Assuming you have a 10mV signal with 1mV of noise. Your DVM will easily pick up the noise and try to average it, but with the random nature of noise it will not give a steady reading.
On a larger signal of say 1V, the DVM will be on a higher range so the 1mV noise will be insignificant and possibly be below the least significant bit of the of the analog to digital convertor in the DVM so won't show up. Even if it can be measured, it maybe below the resolution of the display. i.e its measuring it but cannot display it.
Measuring low level signals will always be a problem without a proper measuring environment as mains hum (50/60Hz depending where you are) can get everywhere.
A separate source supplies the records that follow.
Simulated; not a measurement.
{"formula": "AgAl8", "space_group": "I4/mmm", "property": "orbital make-up of the electronic states", "method": {"name": "r²SCAN, with Löwdin's projections of the states", "program": "our DFT code", "known_error": "In our tests on 61 crystals, our DFT code and VASP agreed within 0.05 eV on a centre and 1 point on a share nine times in ten, but another choice of orbitals often changes a share by 10 to 60% of itself, and typically moves a centre by 0.1 eV, or by 0.3 for an early metal's d and 0.7 for a metal's p."}, "notes": ["Our DFT code projects the states on free atoms' orbitals, made orthogonal by Löwdin's method, and our own script averages over energy, so counts and shares are approximate.", "A shell's centre is the mean energy of the middle 80% of its filled states, over all its element's atoms, and its marks are the means around their 10% and 90% points. Its count includes its share of the bonds, so a formally empty shell has one too.", "Energies are from the Fermi level, and states are counted down to −12 eV, or −17 for Al 3p. A shell may have gaps between its marks, so its centre is a mean and needn't be a level. Weight in a distant band can pull a mark far out, and the centre too.", "Densities of states are of both spins, and are converged to about 5%, except beside narrow peaks and in dips. Those at the Fermi level are averaged over about 0.1 eV, so beside a steep edge they take in its tail.", "The rest of the states lies in shells that aren't named, such as most elements' outer s, or in no orbital, as between the atoms. Most metals' empty p shells aren't projected on, so their neighbours' counts and shares take in part of that weight."], "values": {"filled_shells": {"Ag 4d": {"electrons_per_atom": 9.7, "centre_eV": -6.09, "lower_mark_eV": -6.9, "upper_mark_eV": -4.4}, "Al 3p": {"electrons_per_atom": 2.1, "centre_eV": -4.45, "lower_mark_eV": -8.9, "upper_mark_eV": -0.8}}, "states_at_the_fermi_level_per_eV_per_atom": 0.32, "mean_states_per_eV_per_atom_in_ranges_from_the_fermi_level": {"−1.5 to 0 eV": 0.36, "−0.3 to 0 eV": 0.35, "0 to 0.3 eV": 0.3, "0 to 1.5 eV": 0.36}, "shares_at_the_fermi_level_percent": {"Al 3p": 64, "Ag 4d": 2, "the rest": 33}, "states_at_the_fermi_level_per_eV_per_atom_of_its_element": {"Ag 4d": 0.064, "Al 3p": 0.23}}, "structure": {"cell": {"a": 8.53, "c": 3.989}, "sites": [["Ag", "2a", 0, 0, 0], ["Al", "8h", 0.3331, 0.3331, 0], ["Al", "8i", 0.3335, 0, 0]], "relaxed_in": "r²SCAN", "starting_structure": "a calculated one from the Alexandria database"}, "ground_state": {"method": "r²SCAN", "program": "our DFT code", "energy_above_hull_meV_per_atom": 35, "magnetic_order": "none"}, "notes_on_the_results": {"notes": ["Within 1.5 eV of the Fermi level the density of states, per eV and atom and averaged over about 0.1 eV, is highest (0.42) at +0.90 eV. Within 1.5 eV of the Fermi level it is lowest (0.27) at +0.30 eV."]}, "run_times": {"this_property": ["Our DFT code, r²SCAN single point with density of states (9 atoms, 10×10×10 k-mesh, 18×18×18 k-mesh for the density of states): 14 s on 16 vCPUs (AMD EPYC)."]}}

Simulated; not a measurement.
{"formula": "La3MgAg2", "space_group": "P4/mmm", "property": "plasma frequency and Fermi velocity", "method": {"name": "r²SCAN", "program": "The DFT code and BoltzTraP2 26.3.1", "known_error": "In our tests on 28 metals, its plasma frequencies missed the measured ones by 13% in the median and were mostly too high, most of all in the magnets Fe and FeSn, at 1.7 and 2.6 times the measured."}, "notes": ["BoltzTraP2 interpolated the bands from 126 irreducible k-points. The sums over the Fermi surface are at 300 K, without spin–orbit coupling. The plasma frequency is Drude's, unscreened. All electrons are taken to have one mean free path λ, which isn't calculated. Correlations that make electrons heavier are left out.", "These are the figures of the magnetic order that is given, and can change much with that order."], "caution": "The crystal's structure or ground state is in some doubt; see the notes after the results.", "values": {"plasma_frequency_eV": 3.79, "rms_fermi_velocity_1e5_m_per_s": 4.53, "resistivity_times_mean_free_path_1e-16_ohm_m2": 17.3, "lowest_plasma_frequency_eV": 3.46, "highest_plasma_frequency_eV": 3.94, "resistivity_times_mean_free_path_along_best_axis_1e-16_ohm_m2": 16.5, "resistivity_times_mean_free_path_along_worst_axis_1e-16_ohm_m2": 19.1, "spin_polarisation_of_current_percent": -7}, "structure": {"cell": {"a": 3.873, "c": 11.596}, "sites": [["La", "1a", 0, 0, 0], ["La", "2g", 0, 0, 0.3216], ["Mg", "1d", 0.5, 0.5, 0.5], ["Ag", "2h", 0.5, 0.5, 0.166]], "relaxed_in": "r²SCAN", "starting_structure": "a calculated one from the Alexandria database"}, "ground_state": {"method": "r²SCAN", "program": "dft", "energy_above_hull_meV_per_atom": 17, "magnetic_order": "ferromagnetic", "kind_of_order_is_decided_in_this_method": false}, "notes_on_the_results": {"notes": ["The plasma frequency is 3.94 eV in the ab plane and 3.46 along c, with a root mean square of 3.79.", "The resistivity times λ is 16.5 × 10⁻¹⁶ Ω m² in the ab plane and 19.1 along c, with a harmonic mean of 17.3.", "The mean plasma frequency is 2.59 eV for the majority spin and 2.77 eV for the minority spin, which add in squares. In these sums the two spins have 0.33 and 0.45 states per eV and atom, with root-mean-square velocities of 4.77 and 4.34 × 10⁵ m/s. With one relaxation time, the current's spin polarisation is 7%, in favour of the minority spin.", "The remaining notes are on the crystal's structure and ground state.", "The magnetic order is undecided, since the lowest states are too close to rank with confidence. DFT often gives a metal weak moments that the real one lacks, so this one's may not be real."]}, "run_times": {"this_property": ["r²SCAN single point with band energies, 3 runs (6 atoms, 486 k-points, spin-polarised): from 14 s (bands at 56 k-points) to 30 s (bands at 320 k-points) on 16 vCPUs (AMD EPYC), summing to 63 s.", "BoltzTraP2, band interpolation and Boltzmann transport, 2 runs (6 atoms, 14 bands): 8 s (126 irreducible k-points) and 9 s (56 irreducible k-points) on 4 vCPUs (AMD EPYC).", "Together these used 18 vCPU-minutes."]}}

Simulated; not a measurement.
{"formula": "GdIn3", "space_group": "Pm-3m", "property": "surface energy and work function", "of": {"face": "(1 0 0)", "terminations": ["2 In, with GdIn at 2.32 Å beneath it as cut", "GdIn, with 2 In at 2.32 Å beneath it as cut"]}, "method": {"name": "r²SCAN on a slab", "program": "dft", "known_error": "In our r²SCAN tests on four faces of Fe and Ni, work functions were 0.25 to 1.0 eV too low, and Fe's mean surface energy matched measurement; other magnets' are untested."}, "notes": ["The slab was started in the crystal's magnetic order, and no other was tried at the face.", "The surface stress is rough: in our test on one face of a metal, it went from 0.8 to 1.9 N/m with the mesh and the thickness.", "The moments are sizes, for each element's outermost atoms, however deep those lie. Each is within a sphere whose radius is about 0.4 of its atom's shortest bond, so a change in that bond at the face changes the value by that alone.", "The cut breaks 18.6 Gd–In (3.28 Å) and 18.6 In–In (3.28 Å) bonds per nm², for the two new faces together.", "The slab's two sides differ, so its energy and stress are their means, and any pair of numbers is in the order of the terminations.", "The slab is bare and stoichiometric. A learned potential (PET-OMat, with Tb for Gd) chose its cut and starting positions, from which r²SCAN relaxed it, with its middle held. A reconstruction may have been missed, and no other thickness was tried.", "The remaining notes are on the crystal's structure and ground state.", "r²SCAN can choose the wrong magnetic order in a metal."], "values": {"mean_surface_energy_J_per_m2": 0.87, "work_function_eV": [4.16, 3.3], "mean_tensile_surface_stress_averaged_over_directions_N_per_m": 1.6, "outer_atoms_move_out_from_slab_middle_A": [{"In": 0.09}, {"Gd": -0.05, "In": 0.01}], "moment_within_spheres_of_topmost_atoms_μB": [{"Gd": 7.22}, {"Gd": 7.25}], "their_moment_within_spheres_in_the_crystal_μB": [{"Gd": 7.22}, {"Gd": 7.22}]}, "structure": {"cell": {"a": 4.632}, "sites": [["Gd", "1a", 0, 0, 0], ["In", "3c", 0, 0.5, 0.5]], "relaxed_in": "r²SCAN", "starting_structure": "a calculated one from the Materials Project", "slab": {"atoms": 24, "thickness_A": 13.9, "surface_cell": {"a": 6.55, "b": 6.55, "gamma": 90.0}}}, "ground_state": {"method": "r²SCAN", "program": "dft", "energy_above_hull_meV_per_atom": 0, "magnetic_order": "antiferromagnetic"}, "run_times": {"this_property": ["The learned potential PET-OMat, first guess at the structure, which DFT may not use (8 atoms): 10 s on 4 vCPUs (AMD EPYC).", "The learned potential PET-OMat, screening and relaxations of candidate slabs, 3 runs (at most 96 atoms): from 23 s (1 face) to 65 s (9 faces) on 16 vCPUs (AMD EPYC), summing to 1.9 min.", "r²SCAN relaxation in a fixed cell, 4 runs (spin-polarised, cell with vacuum): from 50 s (24 atoms, 36 k-points, 4 steps) to 1.9 min (32 atoms, 24 k-points, 6 steps) on 16 vCPUs (AMD EPYC), summing to 4.6 min.", "r²SCAN single point, 8 runs (spin-polarised): from 12 s (8 atoms, 1,134 k-points) to 2.5 min (32 atoms, 54 k-points, cell with vacuum) on 16 vCPUs (AMD EPYC), summing to 6.2 min.", "Together these used 3.4 vCPU-hours.", "These runs were for 4 cuts of its faces together."]}}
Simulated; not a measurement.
{"formula": "Na2PrSmSe4", "space_group": "P2/m", "property": "effective masses", "method": {"name": "r²SCAN+rVV10 without spin–orbit coupling or phonons, as the bare bands' conductivity masses, averaged over each edge's carriers at 300 K", "program": "Our DFT code and BoltzTraP2 26.3.1", "known_error": "We have no test with 4f electrons in the core, and in our tests against HSE06 with spin–orbit coupling, r²SCAN's mean masses were 8% off for the electrons of 12 semiconductors and 13% off for the holes of nine, which were mostly too light."}, "notes": ["A carrier's mass is the harmonic mean over directions.", "The distance to the next band is the least at one k-point, among the states within 0.1 eV of the edge.", "Real 4f levels, which are left out, can lie within the gap, and then take the place of a band edge.", "Coordinates of k are in the reciprocal axes of the conventional cell.", "The remaining notes are on the crystal's structure and ground state.", "Pr and Sm are calculated as trivalent, with their 4f electrons held in the core, so those moments and levels are left out. Their PAW files are pslibrary's, regenerated with an added f projector that was set by agreement with VASP.", "Sm's empty 4f level may really lie below the conduction band, and narrow the gap.", "The gap in r²SCAN+rVV10 is usually too narrow, unless a real 4f level lies inside it."], "values": {"electron_mass_mₑ": 0.52, "electron_masses_by_direction_mₑ": {"at 6° from a": 0.46, "along b": 0.48, "at 6° from the normal to the ab plane": 0.66}, "electron_density_of_states_mass_mₑ": 0.89, "effective_density_of_conduction_states_at_300_K_per_cm3": 2.1e+19, "conduction_bottom_at": "zone-boundary point k = (0.5, 0.5, −0.5)", "distance_to_the_next_conduction_band_eV": 0.03, "hole_mass_mₑ": 1.1, "hole_masses_by_direction_mₑ": {"normal to the ab plane": 0.74, "along a": 1.5, "along b": 1.5}, "hole_density_of_states_mass_mₑ": 3.5, "effective_density_of_valence_states_at_300_K_per_cm3": 1.6e+20, "valence_top_at": "Γ", "distance_to_the_next_valence_band_eV": 0.0}, "structure": {"cell": {"a": 7.339, "b": 4.236, "c": 7.301, "beta": 109.57}, "sites": [["Na", "1a", 0, 0, 0], ["Na", "1e", 0.5, 0.5, 0], ["Pr", "1f", 0, 0.5, 0.5], ["Sm", "1g", 0.5, 0, 0.5], ["Se", "2m", 0.2518, 0, 0.7411], ["Se", "2n", 0.2584, 0.5, 0.2615]], "relaxed_in": "r²SCAN+rVV10", "starting_structure": "a calculated one from the Alexandria database"}, "ground_state": {"method": "r²SCAN+rVV10", "program": "our DFT code", "energy_above_hull_meV_per_atom": 2, "magnetic_order_without_4f_moments": "none"}, "notes_on_the_results": {"notes": ["Two bands meet at the valence top, to within 5 meV."]}, "run_times": {"this_property": ["Our DFT code, r²SCAN+rVV10 single point with band energies, 5 runs (8 atoms, 48 k-points): from 4 s (bands at 78 k-points) to 14 s (bands at 293 k-points) on 16 vCPUs, summing to 53 s.", "Our DFT code, r²SCAN+rVV10 single point with band energies (8 atoms, 48 k-points, bands at 10 k-points): 13 s on 4 vCPUs (Intel Xeon).", "BoltzTraP2, band interpolation and Boltzmann transport (8 atoms, 5 bands, 608 irreducible k-points): 41 s on 4 vCPUs (AMD EPYC).", "Together these used 18 vCPU-minutes."]}}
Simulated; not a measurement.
{"formula": "Fe6BC", "space_group": "Pmc2_1", "property": "orbital make-up of the electronic states", "method": {"name": "r²SCAN, with Löwdin's projections of the states", "program": "our DFT code", "known_error": "In our tests on 61 crystals, our DFT code and VASP agreed within 0.05 eV on a centre and 1 point on a share nine times in ten, but another choice of orbitals often changes a share by 10 to 60% of itself, and typically moves a centre by 0.1 eV, or by 0.3 for an early metal's d and 0.7 for a metal's p."}, "notes": ["Our DFT code projects the states on free atoms' orbitals, made orthogonal by Löwdin's method, and our own script averages over energy, so counts and shares are approximate.", "A shell's centre is the mean energy of the middle 80% of its filled states, over all its element's atoms, and its marks are the means around their 10% and 90% points. Its count includes its share of the bonds, so a formally empty shell has one too.", "Energies are from the Fermi level, and states are counted down to −12 eV, or −17 for B 2p and C 2p. A shell may have gaps between its marks, so its centre is a mean and needn't be a level. Weight in a distant band can pull a mark far out, and the centre too.", "Densities of states are of both spins, and are converged to about 5%, except beside narrow peaks and in dips. Those at the Fermi level are averaged over about 0.1 eV, so beside a steep edge they take in its tail.", "The rest of the states lies in shells that aren't named, such as most elements' outer s, or in no orbital, as between the atoms. Most metals' empty p shells aren't projected on, so their neighbours' counts and shares take in part of that weight.", "The remaining notes are on the crystal's structure and ground state.", "r²SCAN puts the magnetic metals Cr, Fe and Co too low in energy beside many of their compounds, so one that has been made can seem unstable, most of all where that element is among its competing phases.", "r²SCAN can give a metal moments that are too large, or that the real one lacks, and can choose the wrong order."], "structure": {"cell": {"a": 6.602, "b": 4.418, "c": 5.339}, "sites": [["Fe", "2a", 0, 0.137, 0], ["Fe", "2b", 0.5, 0.4005, 0.0521], ["Fe", "4c", 0.1974, 0.401, 0.3423], ["Fe", "4c", 0.3124, 0.0916, 0.6908], ["B", "2a", 0, 0.3231, 0.6333], ["C", "2b", 0.5, 0.1839, 0.395]], "relaxed_in": "r²SCAN", "starting_structure": "a calculated one from the Materials Project"}, "values": {"filled_shells": {"Fe 3d": {"electrons_per_atom": 6.7, "centre_eV": -2.85, "lower_mark_eV": -5.3, "upper_mark_eV": -0.9}, "B 2p": {"electrons_per_atom": 2.9, "centre_eV": -4.58, "lower_mark_eV": -6.8, "upper_mark_eV": -1.9}, "C 2p": {"electrons_per_atom": 3.6, "centre_eV": -5.66, "lower_mark_eV": -7.4, "upper_mark_eV": -2.3}}, "states_at_the_fermi_level_per_eV_per_atom": 0.54, "mean_states_per_eV_per_atom_in_ranges_from_the_fermi_level": {"−1.5 to 0 eV": 0.73, "−0.3 to 0 eV": 0.56, "0 to 0.3 eV": 0.49, "0 to 1.5 eV": 0.69}, "shares_at_the_fermi_level_percent": {"Fe 3d": 85, "C 2p": 4, "B 2p": 3, "the rest": 8}, "states_at_the_fermi_level_per_eV_per_atom_of_its_element": {"Fe 3d": 0.6, "B 2p": 0.15, "C 2p": 0.18}}, "ground_state": {"method": "r²SCAN", "program": "our DFT code", "energy_above_hull_meV_per_atom": 97, "magnetic_order": "ferromagnetic"}, "notes_on_the_results": {"notes": ["Within 1.5 eV of the Fermi level the density of states, per eV and atom and averaged over about 0.1 eV, is highest (1.33) at the lower end of that range. Within 1.5 eV of the Fermi level it is lowest (0.46) at +0.15 eV."]}, "run_times": {"this_property": ["Our DFT code, r²SCAN single point with density of states (16 atoms, 336 k-points, 1,800-point k-mesh for the density of states, spin-polarised): 2.9 min on 16 vCPUs (AMD EPYC)."]}}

Especially onto multimeter leads. Strip ceiling lights, energy saving lamps and CRT TV's are terrible radiators of mush.
You could try twisting the measuring leads together to increase the common mode rejection of interference. i.e. a meter measures the difference between its inputs. By twisting together, you reduce mains born (and other external noise from motors) as this noise is induced in both leads at the same time and the meter can reject this to a certain level.
The technical term for this is Signal to Noise Ratio. The higher the better.
As previously mentioned, an analog meter won't physically respond to such changes unless the are large spikes. The kind caused by motors (fridges) coming on and off.